One last go at CD!

Been 100% again today :) might skip my meal tonight and just have the shakes cos I don't feel like eating for some reason?? Not drank much water today :(

Decided 100% I am going to Ibiza :D I always back out of things and say no to invites and this time I've just thought 'f**k it, I'll go and have a good time!' I dunno how happy my OH is about it though. He said he's fine with it but I know he's not. I'd not go if he said he didn't want me to...

Booked the days off work and worked out it's about 10 weeks until holiday. I've got 3 and a half stone until my goal and I want to get as much off as possible before then. I've never ever worn a bikini or felt comfortable on holiday and i want to feel amazing. I don't know how much I can realistically lose before the holiday though????

Oh and I forgot to say I bought the Davina dumbell set from Argos the other day so going to start using them to tone up my bingo wings and maybe (or maybe not) try and tackle the 30 day shred again.

I'm really hoping this holiday is the motivation I need to make me stick to it. The only problem is I'm going to my boyfriends graduation on 19th July and I assume there will be a meal after, and I'll be having a family party for my 21st at the start of august... I hope I can do it!!!
 
I'm so angry and upset this evening :( just posted this -

'Arghhhhh I'm so annoyed!!!

--- --- ---

§ **PROMPT**
According to the diet diary, on what date is the graduation of the writer's boyfriend?

--- --- ---

DFT-r2SCAN run on Gd-Mn-Ni-Cu compound Gd2Mn2Ni6Cu9 (R-3m) finished: formation energy from the elements = -0.13 eV atom⁻¹
an independent-particle absorption spectrum (r2SCAN+rVV10, shifted to HSE06's gap) run on NbOF (P63mc) finished: calculated blueshift of the optical absorption onset from the electronic band gap = 0.00 eV, Δn at 589 nm = 2.203, index of refraction n for 589 nm light = 3.64
r2SCAN+rVV10 run on SrAl2O4 (C2) finished: static relative permittivity = 10.1
DFT-r2SCAN run on iron nickel boride Fe3Ni3B2 (P21), (10-1)-oriented surface finished: γ_surf = 2.46 J/m²
DFT-r2SCAN run on C14 Ta2Ni3Si finished: hyperbolic window width ΔE = 0.00 eV, chroma in the L*a*b* color space = 2, perceptual lightness L* = 78, CIELAB a* = 1, b* = 2, smallest eigenvalue of the plasma frequency tensor = 2.82 eV
DFT-r2SCAN run on magnesium beryllium nitride Mg2BeN2 (R-3m), temperature: 300, grain: 20 finished: r2SCAN BTE lattice thermal conductivity along c at 300 K = 34.14 W/(m·K)
G0W0 with the Wannier-Mott model (from r2SCAN) run on SnGeS2 (Pmn21) (remark: estimated for the indirect exciton, with the direct one at 1.69 eV, and with the binding by the Wannier-Mott model) finished: calculated G0W0+BSE optical gap = 1.30 eV
DFT-r2SCAN run on In-Ga-Pb compound InGaPb2 (P2/c) finished: net magnetic moment μ = 0.00 μB/atom
derived from Berry phases for the Born charges (r2SCAN+U) run on wolframite-type iron vanadate (P2/c) finished: largest principal Born effective charge of V = 7.67 e
r2SCANh, of the electrons alone, at long wavelengths run on beryllium zinc phosphide BeZnP4 (P41) finished: birefringence magnitude = 0.125, index of refraction (n) = 2.874
DD-r2SCANH with spin-orbit coupling run on In6Ga2SeS7 (Pm) finished: DD-r2SCANH minimum direct gap minus fundamental gap = 0.35 eV
r2SCAN+U run on Ca2CoTeO6 (P21/c) finished: Λ50 (r2SCAN+U phonon BTE, 300 K) = 24.8 nm, Γ_4ph/Γ_total of heat-carrying phonons at 300 K (r2SCAN+U, BTE) = 8.9 %
DFT-r2SCAN run on Hf-Zr-Cu-Au compound Hf2Zr2CuAu (Cmmm), (010)-oriented surface finished: γ_surf = 1.67 J/m²
DFT-r2SCAN run on Gd3PSe3 (Pm-3m) finished: modulus of elasticity in shear = 45 GPa, Young's modulus = 112 GPa
DD-RSH-CAM with spin-orbit coupling run on Zr3SeS5 (Pnma) finished: calculated DD-RSH-CAM minimum direct gap minus fundamental gap = 0.16 eV
r2SCAN+U run on platinum titanium oxide PtTi3O8 (P-421m) finished: average volume per atom = 11.6 Å^3/atom
the Boltzmann equation for a metal (on r2SCAN's electron-phonon coupling, with PBEsol's spin-orbit correction) run on LuZrPd6 (Fm-3m), spin-orbit: if heavy finished: ρph(300 K) from r2SCAN with any SOC correction = 5.28 μΩ cm, lowest principal value of ρe-ph at 300 K from r2SCAN with any correction for spin-orbit interaction = 5.28 μΩ cm, r2SCAN electrical resistivity anisotropy ratio (max/min, including any SOC correction) = 1.00, electron mean free path λ at 300 K (r2SCAN, with any SOC correction) = 48.9 nm, Drude scattering time τ at 300 K = 55.3 fs, ρ(300 K) for 8 nm × 8 nm wire (r2SCAN, SOC-corrected where applicable) = 14.9 μΩ cm
DFT-HSE06 run on KSnSb (P63mc) finished: calculated band gap Eg = 0.78 eV [measured: band gap 0.54 eV (powder, diffuse reflectance)]
r2SCAN+rVV10 run on MgHf4S8 (F-43m) finished: formation energy from the elements = -1.76 eV atom⁻¹
r2SCAN's bands fitted to HSE06's (with spin-orbit coupling) run on Rb2Na2Sn2Sb2BrCl (P-3m1) finished: input bandgap (HSE06+SOC) = 1.44 eV
DFT-r2SCAN run on Mn-Ta-Al compound Mn2TaAl (Fm-3m) finished: average volume per atom = 14.6 Å^3/atom
DFT-r2SCAN run on Cu2SiTe3 (Pnnm), (001)-oriented surface finished: γ_surf = 0.22 J/m²
DFT-r2SCAN run on barium zinc phosphide Ba2ZnP2 (Ibam) finished: mass density = 4.65 g/cm³, formation energy ΔEcp relative to the most competing phases = -53 meV/atom, atomization energy per atom = 3.57 eV atom⁻¹
DFT-r2SCAN run on scandium niobium carbide ScNb5C6 (P-3m1) finished: modulus of elasticity in shear = 204 GPa, Young's modulus = 494 GPa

Formula & Space group & Case & Theory & Remark & ΔH$_{f}$ [eV atom⁻¹] \\
\hline
FeCoPdNi & Pmmm, orthorhombic & - & DFT-PBE & doubtful: it includes the strain energy of another functional's geometry & -0.01 \\
ZnCdHg$_{2}$S$_{4}$ & Pm, monoclinic & 1/1 SL & PW91 & - & -0.54 \\
Y$_{2}$TaNbO$_{8}$ & P2, monoclinic & 1/1 SL & DFT-PBEsol & - & -3.34 \\
HfCrN$_{2}$ & P-3m1, trigonal & - & DFT (LDA) & doubtful: it includes the strain energy of another functional's geometry & -1.10 \\
Cd$_{2}$ZnHgS$_{2}$Se$_{2}$ & P3m1, trigonal & 3/3 SL & DFT-PBE & - & -0.53 \\
HfZrW$_{2}$N$_{4}$ & P-3m1, trigonal & 2/2 SL & SevenNet-0 (machine-learned potential) & - & -0.85 \\
FeZnSb$_{2}$ & P-3m1, trigonal & - & DFT-PBEsol & - & 0.00 \\
CdZnSeS & R3m & - & PBEsol+D3(BJ) & doubtful: it includes the strain energy of another functional's geometry & -0.60 \\
PbSnSeTe & P4/mmm & - & SevenNet-l3i5 (machine-learned potential) & - & -0.39 \\
MnFeCo2 & Immm & - & PET-OMat-S (machine-learned potential) & - & 0.04 \\
PdNiSi2 & Pmmn & - & SevenNet-l3i5 (machine-learned potential) & doubtful: it relaxed to a cell whose proportions differ from the given one's by over 8% & -0.38 \\
cubic CsPbF3 & Pm-3m & - & PET-MAD-S 1.6 (machine-learned potential) & - & -2.72 \\
CoCuP$_{4}$ & P-1, triclinic & - & DFT-PBEsol & doubtful: it includes the strain energy of another functional's geometry & -0.28 \\
NbWMo2C2Si2 & P3m1 & 2 + 2 superlattice & PET-OMat-S (machine-learned potential) & - & -0.15 \\
Ta2HfNbV2C4 & Pm & 1 + 1 superlattice & DFT-PBE & - & -0.57 \\
NiPtAg$_{2}$Cu$_{4}$ & P4/mmm, tetragonal & 1/1 SL & DFT-PBE & doubtful: it includes the strain energy of another functional's geometry & 0.06 \\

--- --- ---

§ **SOLVED EXERCISE**
19th July